Give back exactly the stretch of data below from the line holding "15.1 ×10⁻¹⁶ Ω m²" through the line holding "3d) -2.66 eV", both ends included, and leave the remaining lines out.

***** Dataset content *****

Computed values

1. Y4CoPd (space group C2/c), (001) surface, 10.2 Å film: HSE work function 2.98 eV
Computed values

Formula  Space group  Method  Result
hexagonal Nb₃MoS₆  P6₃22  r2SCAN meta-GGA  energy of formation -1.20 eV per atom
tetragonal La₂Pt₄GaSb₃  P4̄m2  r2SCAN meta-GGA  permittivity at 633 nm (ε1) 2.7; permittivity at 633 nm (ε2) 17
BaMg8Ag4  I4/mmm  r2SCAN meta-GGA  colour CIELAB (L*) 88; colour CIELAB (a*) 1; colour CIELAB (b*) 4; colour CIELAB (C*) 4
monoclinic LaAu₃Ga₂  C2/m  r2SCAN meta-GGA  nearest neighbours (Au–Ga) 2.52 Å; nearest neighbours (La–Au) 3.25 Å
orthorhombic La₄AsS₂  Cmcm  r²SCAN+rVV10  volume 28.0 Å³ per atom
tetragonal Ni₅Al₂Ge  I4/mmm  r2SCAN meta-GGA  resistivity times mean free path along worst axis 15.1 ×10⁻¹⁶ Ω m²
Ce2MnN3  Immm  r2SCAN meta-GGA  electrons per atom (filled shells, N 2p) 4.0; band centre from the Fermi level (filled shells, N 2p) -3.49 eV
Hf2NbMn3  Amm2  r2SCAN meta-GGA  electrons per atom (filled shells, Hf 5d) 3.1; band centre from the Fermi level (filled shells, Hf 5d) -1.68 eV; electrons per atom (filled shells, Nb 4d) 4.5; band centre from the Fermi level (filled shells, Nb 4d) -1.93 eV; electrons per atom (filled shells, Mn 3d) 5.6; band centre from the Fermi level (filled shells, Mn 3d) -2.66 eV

*****
***** Dataset content *****

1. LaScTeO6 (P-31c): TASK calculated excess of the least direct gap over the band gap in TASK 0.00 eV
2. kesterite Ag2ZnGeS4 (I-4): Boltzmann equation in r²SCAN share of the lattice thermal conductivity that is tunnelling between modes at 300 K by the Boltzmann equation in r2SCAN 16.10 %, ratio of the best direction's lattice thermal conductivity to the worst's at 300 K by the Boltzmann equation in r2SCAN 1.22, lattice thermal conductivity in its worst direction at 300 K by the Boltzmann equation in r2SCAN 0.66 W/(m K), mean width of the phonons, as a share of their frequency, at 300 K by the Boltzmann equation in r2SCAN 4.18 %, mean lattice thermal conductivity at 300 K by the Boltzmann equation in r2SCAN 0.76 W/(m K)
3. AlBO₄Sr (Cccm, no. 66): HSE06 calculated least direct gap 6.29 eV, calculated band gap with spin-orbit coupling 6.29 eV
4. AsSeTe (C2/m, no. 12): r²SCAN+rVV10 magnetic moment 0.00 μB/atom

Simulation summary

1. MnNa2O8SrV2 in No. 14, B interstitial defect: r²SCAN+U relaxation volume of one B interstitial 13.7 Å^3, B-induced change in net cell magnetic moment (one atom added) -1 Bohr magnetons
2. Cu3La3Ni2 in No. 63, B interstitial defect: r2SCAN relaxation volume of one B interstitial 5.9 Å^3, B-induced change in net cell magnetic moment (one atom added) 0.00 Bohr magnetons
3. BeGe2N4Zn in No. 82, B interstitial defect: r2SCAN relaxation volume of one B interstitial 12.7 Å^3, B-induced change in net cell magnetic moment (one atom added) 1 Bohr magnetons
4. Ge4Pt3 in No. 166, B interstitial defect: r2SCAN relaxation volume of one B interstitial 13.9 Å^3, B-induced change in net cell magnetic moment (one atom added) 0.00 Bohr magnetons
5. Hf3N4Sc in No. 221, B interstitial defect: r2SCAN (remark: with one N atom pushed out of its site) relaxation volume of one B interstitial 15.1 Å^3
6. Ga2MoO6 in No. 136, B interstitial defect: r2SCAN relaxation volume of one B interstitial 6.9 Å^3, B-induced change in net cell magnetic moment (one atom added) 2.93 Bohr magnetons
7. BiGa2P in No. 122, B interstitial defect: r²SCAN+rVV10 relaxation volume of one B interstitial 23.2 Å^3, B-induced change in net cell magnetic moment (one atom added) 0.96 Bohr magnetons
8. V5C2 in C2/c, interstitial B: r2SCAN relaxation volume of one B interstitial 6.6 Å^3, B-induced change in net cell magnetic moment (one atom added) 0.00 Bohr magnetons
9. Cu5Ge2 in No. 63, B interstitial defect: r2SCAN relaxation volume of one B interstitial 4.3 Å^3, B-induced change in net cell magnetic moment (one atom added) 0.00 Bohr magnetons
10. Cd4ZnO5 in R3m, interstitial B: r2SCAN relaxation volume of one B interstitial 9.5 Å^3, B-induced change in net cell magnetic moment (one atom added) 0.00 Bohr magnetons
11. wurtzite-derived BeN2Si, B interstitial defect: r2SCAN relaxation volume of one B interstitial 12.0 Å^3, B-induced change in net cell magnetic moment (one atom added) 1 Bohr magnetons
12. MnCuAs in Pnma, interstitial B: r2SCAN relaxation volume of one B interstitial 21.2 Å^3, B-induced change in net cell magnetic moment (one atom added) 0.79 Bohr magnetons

*****
***** Dataset content *****

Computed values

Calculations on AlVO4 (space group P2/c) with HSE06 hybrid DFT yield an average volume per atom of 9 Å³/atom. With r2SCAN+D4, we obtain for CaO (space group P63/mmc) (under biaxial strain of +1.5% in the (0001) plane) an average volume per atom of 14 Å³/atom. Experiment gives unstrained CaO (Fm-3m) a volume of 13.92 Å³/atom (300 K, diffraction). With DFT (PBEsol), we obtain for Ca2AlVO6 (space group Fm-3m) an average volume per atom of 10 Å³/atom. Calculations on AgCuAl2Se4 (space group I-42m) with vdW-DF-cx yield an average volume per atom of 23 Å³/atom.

*****

▶ [Finished task]
tetragonal Ni₅Al₂Ge  I4/mmm  r2SCAN meta-GGA  resistivity times mean free path along worst axis 15.1 ×10⁻¹⁶ Ω m²
Ce2MnN3  Immm  r2SCAN meta-GGA  electrons per atom (filled shells, N 2p) 4.0; band centre from the Fermi level (filled shells, N 2p) -3.49 eV
Hf2NbMn3  Amm2  r2SCAN meta-GGA  electrons per atom (filled shells, Hf 5d) 3.1; band centre from the Fermi level (filled shells, Hf 5d) -1.68 eV; electrons per atom (filled shells, Nb 4d) 4.5; band centre from the Fermi level (filled shells, Nb 4d) -1.93 eV; electrons per atom (filled shells, Mn 3d) 5.6; band centre from the Fermi level (filled shells, Mn 3d) -2.66 eV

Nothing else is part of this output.